Ten-sentence children’s book turned into a 101-minute film with varying degrees of success

where the wild things are

written by Jack Kentala

Consider the polar ends of the spectrum: Where The Wild Things Are, mostly-beloved picture book by an ageset now in their 20s and 30s; a hipster-approved trailer accompanied by an unheard version of The Arcade Fire’s classic “Wake Up,” and an OST by hipster-approved Karen O of the Yeah Yeah Yeahs; a film heavily advertised on adult-oriented outlets like Pitchfork and The AV Club; coming from solid director Spike Jonze and cinematographer Lance Acord; promised as “dark” despite a PG rating (which I give benefit-doubt to, since 2001: A Space Odyssey is rated goddamn G); in stark contrast to, at the 12:30 p.m. showing on opening day, myself being the only adult viewer without (multiple/loud) children.

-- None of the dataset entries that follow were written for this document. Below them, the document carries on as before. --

Calculated properties

With PBEsol, we obtain for Zr3Fe2Cu (P4/mmm) a single-crystal elastic constant C33 of 234.6 GPa, a single-crystal elastic constant C44 of 43.75 GPa, a Poisson's ratio (Hill) of 0.352, a polycrystalline longitudinal elastic wave velocity vl of 5.340 km/s, an aggregate shear-wave velocity VS of 2.554 km/s and a θD^el of 340.9 K.
Calculations on RbAgInCl6 (C2, monoclinic) with HSE06 (remark: doubtful: it includes the strain energy of another functional's geometry) yield a heat of formation of -1.12 eV per atom.
With PBEsol, we obtain for a (111) surface slab of DyAl3 (approx. thickness 7 Å, Li instead of the outermost Dy) (remark: doubtful) a spin polarisation of the electronic states near the Fermi level of -57.21 %.
With LDA, we obtain for 2H-NbS2 (P63/mmc) an average DOS within approximately ±0.4 eV of the Fermi level of 0.713 states/eV per atom.
Calculations on a 2D form of Ge3Te4 (R-3m, rhombohedral) (2-layer-thick film) with HSE06 (remark: doubtful) yield an average DOS within approximately ±0.2 eV of the Fermi level of 0.497 states/eV per atom.
Calculations on a sheet of ZrMo2Se4Te2 (Cm) (2 layers) with r2SCAN+D3(BJ) yield an average DOS within approximately ±0.2 eV of the Fermi level of 0.428 states/eV per atom.
With LDA, we obtain for a Sr-on-Rb substitution (SrRb) (site 2 of 2) in CsRb4Br5 (Immm, orthorhombic) (substitution level 1/12) a substitutional energy of 0.82 eV.
With PBEsol, we obtain for the (001) surface of Cs2PuO2Cl4 (C2/m, monoclinic) (film thickness 11.8 Å) a net magnetic moment μ of 0.22 μ_B/atom.
Calculations on Au substituting for Pd in PtPdSi (Pnma) (1 in 8) with r2SCAN+rVV10 yield an average DOS within approximately ±0.4 eV of the Fermi level of 0.173 states/eV per atom.
With r2SCAN, we obtain for a neutral Ge-site vacancy (VGe) (next to 2 Ge and 7 Sc) in Sc3Ge4 (Cmcm, orthorhombic) (supercell of 42 atoms) an avg. 1NN radial relaxation around the defect (+ outward, − inward) of 0.001 Å and a largest atomic shift in the host crystal of 0.399 Å.
With r2SCAN, we obtain for the (110) surface of RhPtNiAl3 (P4mm, tetragonal) (film thickness 6.2 Å) a mean nearest-neighbour (NN) spacing of 2.507 Å, a slab thickness between the outermost nuclei of 4.360 Å and a shortest nearest-neighbor distance of 2.370 Å.
With LDA, we obtain for the (0001) surface of Mg4Cu2Zn (R-3m, rhombohedral) (film thickness 21.1 Å) (remark: doubtful: it includes the strain energy of another functional's geometry) a γ_surf of 0.96 J/m².
Calculations on a Nb-on-Zr substitution (NbZr) in Y4ZrSi3 (P-31m, trigonal) (substitution level 1/4) with r2SCAN yield a substitutional energy of 0.60 eV.
With optB88-vdW, we obtain for In substituting for Ge (4-fold site) in La2AgZn4Ge3 (C222) (1 in 9) (remark: doubtful: it includes the strain energy of another functional's geometry) a substitutional energy of 0.16 eV.
Calculations on Lu substituting for Y in YCu3Al2 (Cmcm) (1 in 4) with r2SCAN yield a unit-cell parameter a of 9.445 Å, a unit-cell edge length b of 7.766 Å, a unit-cell edge length c of 5.240 Å, an average bond length at the dopant site (19 nearest neighbors) of 3.248 Å and a per-atom volume change ΔV/V0 of -1.588 %.
Calculations on Rb4HClBr2 (P2/m) with r2SCAN yield an average volume per atom of 37.1 Å^3/atom.
Calculations on a Sc-on-Hf substitution (ScHf) (15-fold site) in Hf2TiPd4As4 (P1, triclinic) (substitution level 1/6) with revTPSS yield a calculated HOMO-LUMO energy gap ΔEHL of 0.000 eV.
Calculations on the (110) surface of Au4Ag4Sn (I4/mmm) (12.6 Å film) with HSE12s yield a calculated energy band gap of 0.00 eV.
Calculations on the (101) surface of Tl2SeCl2Br4 (I4/m, tetragonal) (film thickness 17.4 Å) with MACE-MPA-0 (machine-learned potential) yield a γ_surf of 0.03 J/m².
With rev-vdW-DF2, we obtain for neutral antisite Y on the Al sublattice (YAl) in Y3IrPd2Al3 (P31m, trigonal) (supercell of 27 atoms) an average DOS within approximately ±0.4 eV of the Fermi level of 0.693 states/eV per atom.
With LDA, we obtain for a neutral Pt-site vacancy (VPt) in PtPd2Cu9 (P4/mmm, tetragonal) (supercell of 48 atoms) an average DOS within approximately ±0.4 eV of the Fermi level of 0.369 states/eV per atom.
Calculations on neutral antisite Al on the In sublattice (AlIn) in InAlS2 (Pnma, orthorhombic) (supercell of 32 atoms) with r2SCAN+rVV10 yield an avg. 1NN radial relaxation around the defect (+ outward, − inward) of -0.102 Å and a largest atomic shift in the host crystal of 0.121 Å.
With PBEsol, we obtain for Cs2HgClBr3 (Immm, orthorhombic) an average volume per atom of 37.3 Å^3/atom.
Calculations on the (11-20) surface of TaNbN2 (P-6m2) (5.9 Å film) with vdW-DF-cx yield an average DOS within approximately ±0.2 eV of the Fermi level of 0.616 states/eV per atom.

So it’s not a stretch to figure that the money behind Where The Wild Things Are, during its oft-delayed growing pains (originally slated for May 2008), had a hard time finding an audience. And, like many casualties of this dilemma, it doesn’t fully satisfy either camp.

The film has a strong start that caters to probably the largest amount of the audience. We follow Max terrorizing his dog and building an igloo across the street, followed not long thereafter by getting into a snowball fight with his older sister’s friends who, in the process, destroy said igloo. That sort of madcap, it’s-fun-until-someone-gets-hurt mentality has, for any bipedal human who lives in a snow-producing climate, has happened to anyone.

What follows are the inciting incidents from the trailer, which, unfortunately, don’t have much more bulk than the trailer. Max, again, dons his wolf suit and spies on his mom and her boyfriend before one night’s dinner. A brief standoff occurs, then Max books out of the house and to a conveniently/mysteriously-docked boat that leads off into the land of the Wild Things.

This is where things start to get really hazy. When Max comes upon the Wild Things for the first time, there’s really no awe or mystery; it’s as if the enormous Wild Things were just human-sized and, well, human (which is sort of the point, I concede), and then a lot of talking ensues before Max is rather suddenly anointed King.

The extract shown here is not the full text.